▶ _PROBLEM TO SOLVE_: Using the comments on car reliability below, explain in one or two sentences why "reliability" is measured there by transmission or engine failure and not by door handles or switches.
[PASSAGE PROVIDED Boundary: Start]
Don't get me wrong they may be great cars, but we won't know for awhile. but I chuckle when I see people say, I have 1-2 years and 15k miles and no problems!
I damn sure hope there are no problems, if there were it would be unacceptable. I have a 5 year old pontiac, and I put 65,000 miles on it. Only issues... Cracked windshield do to a rock bouncing up, power window module went out, had a soda spilled on it when my mom drove the car one day. And my car is considered unreliable.
Other then that... Fluids, brakes, tires, and average and ok fuel mpg, and has 224 hp.
Yeah I do admit the current line of Hyundais are very attractive, I like the Elantra and Sonata myself. In 5 more years if the long term reliability of the Sonata matches that of a Camry, I might consider one.
And when I say "reliability" I'm not talking about minor things like door handles or switches, I'm talking about how many miles can it go until transmission or engine failure. These are the things that send a car to the junkyard.
What proof do they need, with a 10 year 100,000 mile warranty?
Add a * to that warranty, and deal with your car being in the shop every other month with no loaner. Its not like other companies aren't offering 100k mile warranties.
[PASSAGE PROVIDED Boundary: End]
[INFORMATION SUPPLIED Boundary: Start]
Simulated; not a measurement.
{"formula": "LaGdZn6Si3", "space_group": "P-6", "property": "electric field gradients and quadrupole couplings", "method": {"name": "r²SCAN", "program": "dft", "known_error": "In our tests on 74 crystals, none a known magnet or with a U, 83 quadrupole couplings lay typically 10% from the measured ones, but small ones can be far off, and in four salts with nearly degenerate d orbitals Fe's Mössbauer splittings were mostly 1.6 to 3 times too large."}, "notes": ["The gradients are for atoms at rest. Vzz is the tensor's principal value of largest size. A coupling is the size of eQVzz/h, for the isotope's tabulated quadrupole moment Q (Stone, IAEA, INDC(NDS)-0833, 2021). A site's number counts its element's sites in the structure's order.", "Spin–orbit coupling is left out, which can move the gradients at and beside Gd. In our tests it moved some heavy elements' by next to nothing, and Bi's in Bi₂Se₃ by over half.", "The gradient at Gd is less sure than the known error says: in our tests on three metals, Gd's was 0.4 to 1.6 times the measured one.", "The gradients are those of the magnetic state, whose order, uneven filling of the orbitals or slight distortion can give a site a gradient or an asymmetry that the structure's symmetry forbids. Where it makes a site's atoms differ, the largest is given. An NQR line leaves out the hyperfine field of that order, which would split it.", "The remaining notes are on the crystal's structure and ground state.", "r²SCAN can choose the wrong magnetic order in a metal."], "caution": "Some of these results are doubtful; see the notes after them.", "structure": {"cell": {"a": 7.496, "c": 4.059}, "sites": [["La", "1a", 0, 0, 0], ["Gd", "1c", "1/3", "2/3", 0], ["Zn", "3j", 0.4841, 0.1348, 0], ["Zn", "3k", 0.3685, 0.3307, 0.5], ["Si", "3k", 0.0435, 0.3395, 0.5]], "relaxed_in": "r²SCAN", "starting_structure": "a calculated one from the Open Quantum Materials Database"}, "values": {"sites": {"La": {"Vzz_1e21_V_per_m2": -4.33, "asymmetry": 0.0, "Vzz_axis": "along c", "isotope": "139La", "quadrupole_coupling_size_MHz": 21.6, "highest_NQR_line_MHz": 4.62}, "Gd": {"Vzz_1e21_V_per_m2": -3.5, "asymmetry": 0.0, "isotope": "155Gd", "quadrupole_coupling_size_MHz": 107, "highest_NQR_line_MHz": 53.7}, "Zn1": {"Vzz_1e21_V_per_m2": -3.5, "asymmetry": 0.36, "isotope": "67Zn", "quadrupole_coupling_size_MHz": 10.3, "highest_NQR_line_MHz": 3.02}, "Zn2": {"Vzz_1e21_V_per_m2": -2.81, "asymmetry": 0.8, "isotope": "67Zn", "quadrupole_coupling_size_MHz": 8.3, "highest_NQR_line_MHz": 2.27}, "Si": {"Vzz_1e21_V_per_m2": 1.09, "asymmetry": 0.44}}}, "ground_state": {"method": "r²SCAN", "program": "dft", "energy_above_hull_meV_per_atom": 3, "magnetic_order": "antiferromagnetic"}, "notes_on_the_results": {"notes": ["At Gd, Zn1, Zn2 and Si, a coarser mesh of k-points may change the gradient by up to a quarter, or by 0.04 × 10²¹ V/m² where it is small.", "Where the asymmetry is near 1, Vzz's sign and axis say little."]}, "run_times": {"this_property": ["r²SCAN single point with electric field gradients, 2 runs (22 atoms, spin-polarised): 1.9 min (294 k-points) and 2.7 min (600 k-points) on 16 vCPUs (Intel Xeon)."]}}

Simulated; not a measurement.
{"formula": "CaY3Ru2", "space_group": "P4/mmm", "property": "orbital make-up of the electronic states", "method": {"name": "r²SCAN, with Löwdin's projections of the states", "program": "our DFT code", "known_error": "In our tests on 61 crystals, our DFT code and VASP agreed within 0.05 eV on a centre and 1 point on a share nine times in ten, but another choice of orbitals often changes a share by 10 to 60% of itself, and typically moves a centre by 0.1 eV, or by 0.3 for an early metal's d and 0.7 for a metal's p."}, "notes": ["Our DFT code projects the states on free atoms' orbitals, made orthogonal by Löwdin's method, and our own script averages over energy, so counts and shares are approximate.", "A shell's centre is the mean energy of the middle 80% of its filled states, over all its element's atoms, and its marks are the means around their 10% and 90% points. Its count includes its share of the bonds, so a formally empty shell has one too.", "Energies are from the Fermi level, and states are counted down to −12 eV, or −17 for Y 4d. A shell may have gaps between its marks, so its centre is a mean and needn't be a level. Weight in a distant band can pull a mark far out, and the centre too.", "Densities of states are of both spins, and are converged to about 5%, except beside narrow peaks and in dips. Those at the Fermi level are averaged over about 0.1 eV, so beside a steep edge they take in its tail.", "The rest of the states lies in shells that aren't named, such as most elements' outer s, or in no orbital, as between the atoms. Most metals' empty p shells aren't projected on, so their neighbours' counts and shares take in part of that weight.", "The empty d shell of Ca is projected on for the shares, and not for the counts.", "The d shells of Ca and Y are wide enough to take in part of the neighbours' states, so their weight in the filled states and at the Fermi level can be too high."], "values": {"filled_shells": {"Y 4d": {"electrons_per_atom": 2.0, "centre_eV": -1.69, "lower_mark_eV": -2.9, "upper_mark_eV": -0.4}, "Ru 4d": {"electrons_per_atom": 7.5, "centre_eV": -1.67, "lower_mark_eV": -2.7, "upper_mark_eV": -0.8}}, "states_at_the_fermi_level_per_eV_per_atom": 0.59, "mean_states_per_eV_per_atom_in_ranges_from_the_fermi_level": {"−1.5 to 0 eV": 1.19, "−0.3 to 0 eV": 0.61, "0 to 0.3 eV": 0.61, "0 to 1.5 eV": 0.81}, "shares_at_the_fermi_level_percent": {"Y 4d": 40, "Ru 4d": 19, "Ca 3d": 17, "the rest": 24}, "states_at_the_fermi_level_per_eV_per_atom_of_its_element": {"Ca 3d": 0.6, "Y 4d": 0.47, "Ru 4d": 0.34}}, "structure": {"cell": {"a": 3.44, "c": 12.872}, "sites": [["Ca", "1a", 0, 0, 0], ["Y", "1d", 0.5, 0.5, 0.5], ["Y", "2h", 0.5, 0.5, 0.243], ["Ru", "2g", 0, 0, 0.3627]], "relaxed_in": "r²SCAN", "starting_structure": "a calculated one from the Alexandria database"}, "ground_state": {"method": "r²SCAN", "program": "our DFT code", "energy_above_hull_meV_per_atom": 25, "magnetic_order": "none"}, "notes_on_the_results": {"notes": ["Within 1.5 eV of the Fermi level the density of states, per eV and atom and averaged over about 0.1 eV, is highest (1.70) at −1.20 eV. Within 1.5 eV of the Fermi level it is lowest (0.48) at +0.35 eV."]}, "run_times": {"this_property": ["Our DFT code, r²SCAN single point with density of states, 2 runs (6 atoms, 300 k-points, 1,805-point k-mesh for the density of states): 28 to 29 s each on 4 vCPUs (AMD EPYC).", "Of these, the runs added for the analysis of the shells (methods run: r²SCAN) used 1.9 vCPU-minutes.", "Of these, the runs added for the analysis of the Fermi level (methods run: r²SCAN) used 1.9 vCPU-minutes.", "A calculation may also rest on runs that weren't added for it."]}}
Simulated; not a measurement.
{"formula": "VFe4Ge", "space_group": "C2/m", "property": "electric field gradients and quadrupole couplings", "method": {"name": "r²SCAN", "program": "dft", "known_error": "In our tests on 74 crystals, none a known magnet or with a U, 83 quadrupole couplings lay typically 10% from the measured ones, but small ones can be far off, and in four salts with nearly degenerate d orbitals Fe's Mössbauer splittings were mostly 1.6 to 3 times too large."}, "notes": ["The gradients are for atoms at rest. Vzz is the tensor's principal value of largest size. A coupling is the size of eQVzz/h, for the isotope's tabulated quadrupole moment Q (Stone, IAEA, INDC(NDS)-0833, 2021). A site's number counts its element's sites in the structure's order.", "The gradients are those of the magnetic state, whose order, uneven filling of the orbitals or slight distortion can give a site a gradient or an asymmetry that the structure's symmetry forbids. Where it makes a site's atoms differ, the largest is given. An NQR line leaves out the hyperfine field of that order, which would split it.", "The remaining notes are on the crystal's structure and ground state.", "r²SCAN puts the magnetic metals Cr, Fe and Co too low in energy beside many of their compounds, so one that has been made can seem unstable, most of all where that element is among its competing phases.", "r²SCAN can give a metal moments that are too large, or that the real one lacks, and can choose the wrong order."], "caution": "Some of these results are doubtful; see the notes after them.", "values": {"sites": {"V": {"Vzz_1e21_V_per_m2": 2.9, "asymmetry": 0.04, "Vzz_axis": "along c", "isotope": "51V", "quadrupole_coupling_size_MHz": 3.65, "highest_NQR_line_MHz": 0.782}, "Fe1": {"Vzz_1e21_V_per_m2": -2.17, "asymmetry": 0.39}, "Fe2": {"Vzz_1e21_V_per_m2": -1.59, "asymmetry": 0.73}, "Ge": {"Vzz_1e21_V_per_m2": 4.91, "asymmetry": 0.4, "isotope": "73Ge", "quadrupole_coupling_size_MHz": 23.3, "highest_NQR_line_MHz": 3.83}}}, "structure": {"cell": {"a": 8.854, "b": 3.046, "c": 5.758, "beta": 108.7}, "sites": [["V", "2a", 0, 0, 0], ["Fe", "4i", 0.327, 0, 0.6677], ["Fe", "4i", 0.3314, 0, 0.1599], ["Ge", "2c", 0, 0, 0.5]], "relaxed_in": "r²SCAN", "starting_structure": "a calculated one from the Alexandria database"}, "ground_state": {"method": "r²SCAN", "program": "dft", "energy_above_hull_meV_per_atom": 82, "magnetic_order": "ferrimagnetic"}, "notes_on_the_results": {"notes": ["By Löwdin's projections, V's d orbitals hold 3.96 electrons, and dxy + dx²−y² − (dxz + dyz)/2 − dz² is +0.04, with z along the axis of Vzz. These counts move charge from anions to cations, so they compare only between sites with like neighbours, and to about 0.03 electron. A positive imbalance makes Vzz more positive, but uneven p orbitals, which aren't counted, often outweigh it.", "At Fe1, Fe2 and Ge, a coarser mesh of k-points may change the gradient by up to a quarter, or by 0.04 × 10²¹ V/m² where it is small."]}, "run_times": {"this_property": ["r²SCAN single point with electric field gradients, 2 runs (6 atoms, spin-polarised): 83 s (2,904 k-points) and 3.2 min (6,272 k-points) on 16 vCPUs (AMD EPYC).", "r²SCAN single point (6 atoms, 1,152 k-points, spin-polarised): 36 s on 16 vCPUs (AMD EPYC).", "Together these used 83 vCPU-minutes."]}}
[INFORMATION SUPPLIED Boundary: End]
[INFORMATION SUPPLIED Boundary: Start]
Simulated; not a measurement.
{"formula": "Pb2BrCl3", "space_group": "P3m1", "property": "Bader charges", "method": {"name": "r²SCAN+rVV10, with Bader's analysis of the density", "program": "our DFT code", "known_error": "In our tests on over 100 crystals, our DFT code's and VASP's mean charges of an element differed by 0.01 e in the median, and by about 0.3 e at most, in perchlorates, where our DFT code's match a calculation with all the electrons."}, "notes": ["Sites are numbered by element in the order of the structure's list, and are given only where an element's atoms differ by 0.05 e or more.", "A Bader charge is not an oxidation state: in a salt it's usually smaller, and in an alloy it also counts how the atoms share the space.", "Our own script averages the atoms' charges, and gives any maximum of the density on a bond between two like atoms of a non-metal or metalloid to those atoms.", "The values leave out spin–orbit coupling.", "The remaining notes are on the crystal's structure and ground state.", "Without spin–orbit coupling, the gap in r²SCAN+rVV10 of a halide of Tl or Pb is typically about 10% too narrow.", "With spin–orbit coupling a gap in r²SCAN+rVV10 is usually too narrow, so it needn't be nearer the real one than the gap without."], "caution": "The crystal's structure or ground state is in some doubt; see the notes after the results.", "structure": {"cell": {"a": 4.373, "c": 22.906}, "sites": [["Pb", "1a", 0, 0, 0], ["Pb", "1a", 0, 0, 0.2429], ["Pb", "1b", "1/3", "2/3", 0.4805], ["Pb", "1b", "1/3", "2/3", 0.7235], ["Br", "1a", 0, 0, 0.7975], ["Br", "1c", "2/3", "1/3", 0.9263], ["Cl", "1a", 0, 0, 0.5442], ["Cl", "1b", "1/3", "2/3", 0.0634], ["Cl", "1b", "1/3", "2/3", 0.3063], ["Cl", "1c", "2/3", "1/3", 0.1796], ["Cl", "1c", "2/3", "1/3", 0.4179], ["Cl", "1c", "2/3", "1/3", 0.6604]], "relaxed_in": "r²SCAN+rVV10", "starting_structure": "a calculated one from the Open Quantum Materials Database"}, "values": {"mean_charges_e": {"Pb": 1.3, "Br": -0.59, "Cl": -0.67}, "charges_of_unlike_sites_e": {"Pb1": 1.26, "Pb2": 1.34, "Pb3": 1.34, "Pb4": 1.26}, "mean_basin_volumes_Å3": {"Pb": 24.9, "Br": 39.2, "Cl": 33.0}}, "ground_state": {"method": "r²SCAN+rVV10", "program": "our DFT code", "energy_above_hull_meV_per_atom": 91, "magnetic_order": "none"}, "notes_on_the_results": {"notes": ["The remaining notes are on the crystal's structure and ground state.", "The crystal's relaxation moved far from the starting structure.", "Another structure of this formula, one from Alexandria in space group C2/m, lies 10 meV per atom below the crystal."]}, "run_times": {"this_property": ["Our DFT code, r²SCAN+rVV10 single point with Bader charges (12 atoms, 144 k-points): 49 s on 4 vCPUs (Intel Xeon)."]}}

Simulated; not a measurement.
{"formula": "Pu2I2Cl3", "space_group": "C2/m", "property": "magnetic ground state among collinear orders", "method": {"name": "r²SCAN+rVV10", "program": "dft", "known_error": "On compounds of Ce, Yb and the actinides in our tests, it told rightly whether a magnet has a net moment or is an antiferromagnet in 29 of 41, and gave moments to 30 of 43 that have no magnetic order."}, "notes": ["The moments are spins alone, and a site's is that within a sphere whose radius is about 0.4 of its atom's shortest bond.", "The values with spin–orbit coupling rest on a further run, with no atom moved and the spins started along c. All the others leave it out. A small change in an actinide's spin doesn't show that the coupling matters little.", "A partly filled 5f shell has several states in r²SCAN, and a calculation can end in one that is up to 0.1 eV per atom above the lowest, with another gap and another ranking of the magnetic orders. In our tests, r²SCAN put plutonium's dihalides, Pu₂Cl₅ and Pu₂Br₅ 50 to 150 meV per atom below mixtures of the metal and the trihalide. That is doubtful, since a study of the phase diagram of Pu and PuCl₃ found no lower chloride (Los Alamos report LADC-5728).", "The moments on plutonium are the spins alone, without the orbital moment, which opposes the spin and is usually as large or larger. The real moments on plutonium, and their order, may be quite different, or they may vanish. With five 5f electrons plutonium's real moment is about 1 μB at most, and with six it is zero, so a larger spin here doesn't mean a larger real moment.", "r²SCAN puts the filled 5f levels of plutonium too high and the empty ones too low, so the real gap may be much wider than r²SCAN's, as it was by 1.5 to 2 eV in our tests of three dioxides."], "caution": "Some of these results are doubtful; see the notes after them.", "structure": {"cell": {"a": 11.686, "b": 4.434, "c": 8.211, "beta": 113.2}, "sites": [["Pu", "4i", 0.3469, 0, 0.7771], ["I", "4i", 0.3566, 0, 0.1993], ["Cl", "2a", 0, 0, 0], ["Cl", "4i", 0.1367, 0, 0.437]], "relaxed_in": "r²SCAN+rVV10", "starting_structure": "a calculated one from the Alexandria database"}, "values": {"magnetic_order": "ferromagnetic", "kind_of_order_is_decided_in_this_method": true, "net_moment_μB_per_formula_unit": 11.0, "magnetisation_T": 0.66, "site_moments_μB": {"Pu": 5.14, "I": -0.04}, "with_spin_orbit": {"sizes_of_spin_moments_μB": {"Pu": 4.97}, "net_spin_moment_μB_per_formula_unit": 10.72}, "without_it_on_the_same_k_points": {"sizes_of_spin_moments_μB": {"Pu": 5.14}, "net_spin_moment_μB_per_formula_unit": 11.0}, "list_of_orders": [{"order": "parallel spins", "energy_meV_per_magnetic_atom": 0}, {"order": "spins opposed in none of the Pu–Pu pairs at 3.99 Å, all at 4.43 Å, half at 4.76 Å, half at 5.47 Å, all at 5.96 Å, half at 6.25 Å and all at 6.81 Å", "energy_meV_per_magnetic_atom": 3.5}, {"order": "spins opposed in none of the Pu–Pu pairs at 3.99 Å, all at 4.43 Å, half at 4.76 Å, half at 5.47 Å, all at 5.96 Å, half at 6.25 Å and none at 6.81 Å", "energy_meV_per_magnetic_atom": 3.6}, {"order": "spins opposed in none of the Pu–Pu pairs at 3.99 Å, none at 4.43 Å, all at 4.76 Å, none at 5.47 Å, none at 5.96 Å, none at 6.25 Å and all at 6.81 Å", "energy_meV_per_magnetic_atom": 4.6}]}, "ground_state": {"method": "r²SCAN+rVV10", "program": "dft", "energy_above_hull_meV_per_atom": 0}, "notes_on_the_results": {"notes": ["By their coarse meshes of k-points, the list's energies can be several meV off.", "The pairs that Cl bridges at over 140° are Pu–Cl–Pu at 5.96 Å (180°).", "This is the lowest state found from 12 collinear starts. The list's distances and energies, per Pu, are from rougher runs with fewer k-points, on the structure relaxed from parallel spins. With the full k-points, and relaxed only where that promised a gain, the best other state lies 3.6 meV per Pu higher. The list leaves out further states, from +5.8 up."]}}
[INFORMATION SUPPLIED Boundary: End]
▶ _RESPONSE AREA_: Transmission and engine failures are the things that send a car to the junkyard, so reliability is judged by how many miles a car can go until one of them occurs. Door handles and switches are regarded as minor things.